Task statement.
According to the text on tags and categories in WordPress, what were the things now known as tags and categories formerly called?

Tags vs. Categories

WordPress features both tags and categories.

This tends to confuse new users (and rightly so), so here’s a quick overview of both, and on when to use them.

On Tags And Categories

In the WordPress jargon, tags and categories are a sexy disguise for things that used to be called keywords.

Historically, WordPress (or rather, the software it was based on) has featured categories because… per specs, that’s how keywords are called in RSS feeds. No, honestly. If you open this site’s feed in your browser, you’ll find things like this:

<category>keyword</category>

Frequently, they’re tags; not categories.

Material supplied.
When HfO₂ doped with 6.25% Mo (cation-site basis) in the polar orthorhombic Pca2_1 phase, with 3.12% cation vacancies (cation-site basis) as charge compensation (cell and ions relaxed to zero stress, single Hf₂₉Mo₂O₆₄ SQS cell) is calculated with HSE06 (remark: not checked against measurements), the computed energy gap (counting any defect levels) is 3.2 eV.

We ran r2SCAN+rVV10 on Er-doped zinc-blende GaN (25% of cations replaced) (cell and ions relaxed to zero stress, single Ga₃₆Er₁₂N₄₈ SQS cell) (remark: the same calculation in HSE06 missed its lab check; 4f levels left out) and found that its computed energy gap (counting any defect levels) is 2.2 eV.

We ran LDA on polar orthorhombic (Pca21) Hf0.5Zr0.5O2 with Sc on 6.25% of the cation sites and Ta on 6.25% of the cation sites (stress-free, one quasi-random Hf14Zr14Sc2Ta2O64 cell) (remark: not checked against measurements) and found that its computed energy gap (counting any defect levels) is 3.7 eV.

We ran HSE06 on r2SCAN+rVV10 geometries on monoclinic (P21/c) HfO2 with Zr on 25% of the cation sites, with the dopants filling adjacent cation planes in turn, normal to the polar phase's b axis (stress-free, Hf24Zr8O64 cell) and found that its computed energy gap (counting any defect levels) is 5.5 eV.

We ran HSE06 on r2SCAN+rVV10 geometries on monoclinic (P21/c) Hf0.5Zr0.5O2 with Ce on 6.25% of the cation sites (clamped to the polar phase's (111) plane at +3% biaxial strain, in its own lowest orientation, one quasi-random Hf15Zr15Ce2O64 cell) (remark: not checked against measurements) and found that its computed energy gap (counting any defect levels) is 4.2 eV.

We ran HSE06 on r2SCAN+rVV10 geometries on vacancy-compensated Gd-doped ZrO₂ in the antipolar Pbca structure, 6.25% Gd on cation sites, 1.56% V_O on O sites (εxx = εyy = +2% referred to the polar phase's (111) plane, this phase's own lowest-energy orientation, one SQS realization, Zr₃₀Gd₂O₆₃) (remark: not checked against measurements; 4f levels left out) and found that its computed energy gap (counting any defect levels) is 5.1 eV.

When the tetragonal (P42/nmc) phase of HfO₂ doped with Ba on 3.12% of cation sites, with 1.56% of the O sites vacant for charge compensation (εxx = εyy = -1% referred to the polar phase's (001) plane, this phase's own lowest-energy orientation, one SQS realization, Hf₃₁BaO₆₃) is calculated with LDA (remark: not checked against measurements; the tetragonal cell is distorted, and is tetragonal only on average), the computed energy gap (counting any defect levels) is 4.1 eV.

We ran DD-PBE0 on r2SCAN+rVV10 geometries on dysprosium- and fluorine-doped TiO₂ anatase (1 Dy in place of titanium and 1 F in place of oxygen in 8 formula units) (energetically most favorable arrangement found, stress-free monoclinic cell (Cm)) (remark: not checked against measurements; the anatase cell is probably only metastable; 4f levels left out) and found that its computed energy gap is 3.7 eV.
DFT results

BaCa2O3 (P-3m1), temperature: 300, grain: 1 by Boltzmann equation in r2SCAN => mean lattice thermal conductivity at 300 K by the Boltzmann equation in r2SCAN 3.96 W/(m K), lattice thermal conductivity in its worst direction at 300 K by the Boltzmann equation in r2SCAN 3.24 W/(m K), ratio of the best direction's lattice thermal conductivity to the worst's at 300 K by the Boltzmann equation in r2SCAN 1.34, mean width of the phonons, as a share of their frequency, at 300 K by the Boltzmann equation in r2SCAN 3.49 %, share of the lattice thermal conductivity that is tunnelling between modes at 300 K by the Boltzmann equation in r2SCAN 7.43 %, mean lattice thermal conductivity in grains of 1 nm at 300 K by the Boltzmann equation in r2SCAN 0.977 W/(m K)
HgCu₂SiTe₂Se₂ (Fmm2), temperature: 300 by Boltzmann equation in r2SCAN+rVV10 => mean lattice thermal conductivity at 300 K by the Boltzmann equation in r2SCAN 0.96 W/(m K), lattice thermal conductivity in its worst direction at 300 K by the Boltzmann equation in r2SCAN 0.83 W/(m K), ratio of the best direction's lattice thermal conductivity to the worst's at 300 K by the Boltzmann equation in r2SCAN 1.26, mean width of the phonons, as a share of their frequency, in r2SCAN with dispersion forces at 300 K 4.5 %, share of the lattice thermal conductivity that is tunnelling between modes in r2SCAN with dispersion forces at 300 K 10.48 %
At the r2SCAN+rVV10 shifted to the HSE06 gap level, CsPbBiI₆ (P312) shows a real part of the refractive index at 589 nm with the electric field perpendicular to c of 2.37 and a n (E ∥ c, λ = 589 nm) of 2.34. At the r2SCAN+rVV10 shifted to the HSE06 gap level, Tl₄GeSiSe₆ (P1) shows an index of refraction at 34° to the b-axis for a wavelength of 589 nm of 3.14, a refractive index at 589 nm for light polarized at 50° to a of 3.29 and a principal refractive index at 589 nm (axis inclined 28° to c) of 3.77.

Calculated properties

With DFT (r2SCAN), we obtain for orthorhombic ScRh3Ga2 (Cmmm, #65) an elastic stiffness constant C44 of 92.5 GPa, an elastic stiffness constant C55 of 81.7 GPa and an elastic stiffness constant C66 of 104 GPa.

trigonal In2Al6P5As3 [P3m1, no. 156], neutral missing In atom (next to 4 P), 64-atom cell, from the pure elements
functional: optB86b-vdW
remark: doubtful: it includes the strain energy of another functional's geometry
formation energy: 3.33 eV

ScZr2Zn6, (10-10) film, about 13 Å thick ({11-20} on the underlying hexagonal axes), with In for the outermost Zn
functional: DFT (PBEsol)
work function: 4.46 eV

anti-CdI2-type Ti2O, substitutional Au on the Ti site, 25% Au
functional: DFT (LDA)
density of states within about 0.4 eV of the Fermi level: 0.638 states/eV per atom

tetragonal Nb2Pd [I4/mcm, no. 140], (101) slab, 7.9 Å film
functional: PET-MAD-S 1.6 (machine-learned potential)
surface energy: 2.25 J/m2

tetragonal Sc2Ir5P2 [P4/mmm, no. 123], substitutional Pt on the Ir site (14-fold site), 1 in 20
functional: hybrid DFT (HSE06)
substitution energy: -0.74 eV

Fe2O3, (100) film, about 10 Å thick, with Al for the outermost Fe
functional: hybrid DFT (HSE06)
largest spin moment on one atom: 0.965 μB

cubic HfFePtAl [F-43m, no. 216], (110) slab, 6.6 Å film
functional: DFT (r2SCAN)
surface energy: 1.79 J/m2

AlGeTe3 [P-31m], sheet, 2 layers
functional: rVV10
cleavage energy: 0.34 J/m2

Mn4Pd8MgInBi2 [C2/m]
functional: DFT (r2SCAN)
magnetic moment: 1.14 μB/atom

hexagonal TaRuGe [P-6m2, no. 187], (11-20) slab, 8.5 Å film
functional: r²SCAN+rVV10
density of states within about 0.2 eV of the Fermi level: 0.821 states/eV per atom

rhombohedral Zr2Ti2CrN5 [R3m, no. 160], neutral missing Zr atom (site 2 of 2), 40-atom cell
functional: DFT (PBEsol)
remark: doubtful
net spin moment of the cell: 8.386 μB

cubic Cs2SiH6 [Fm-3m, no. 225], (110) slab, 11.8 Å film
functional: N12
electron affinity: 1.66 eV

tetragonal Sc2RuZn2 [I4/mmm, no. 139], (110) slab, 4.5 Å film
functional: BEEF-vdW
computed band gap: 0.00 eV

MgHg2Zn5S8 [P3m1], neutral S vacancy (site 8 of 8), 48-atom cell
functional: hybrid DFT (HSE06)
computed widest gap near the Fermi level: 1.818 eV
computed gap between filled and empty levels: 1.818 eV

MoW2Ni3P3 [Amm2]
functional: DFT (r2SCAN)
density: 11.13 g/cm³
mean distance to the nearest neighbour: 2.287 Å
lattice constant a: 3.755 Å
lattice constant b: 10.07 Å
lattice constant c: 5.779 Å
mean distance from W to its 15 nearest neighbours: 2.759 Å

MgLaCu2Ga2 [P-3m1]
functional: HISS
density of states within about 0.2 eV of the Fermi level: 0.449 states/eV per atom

Output below.
Keywords.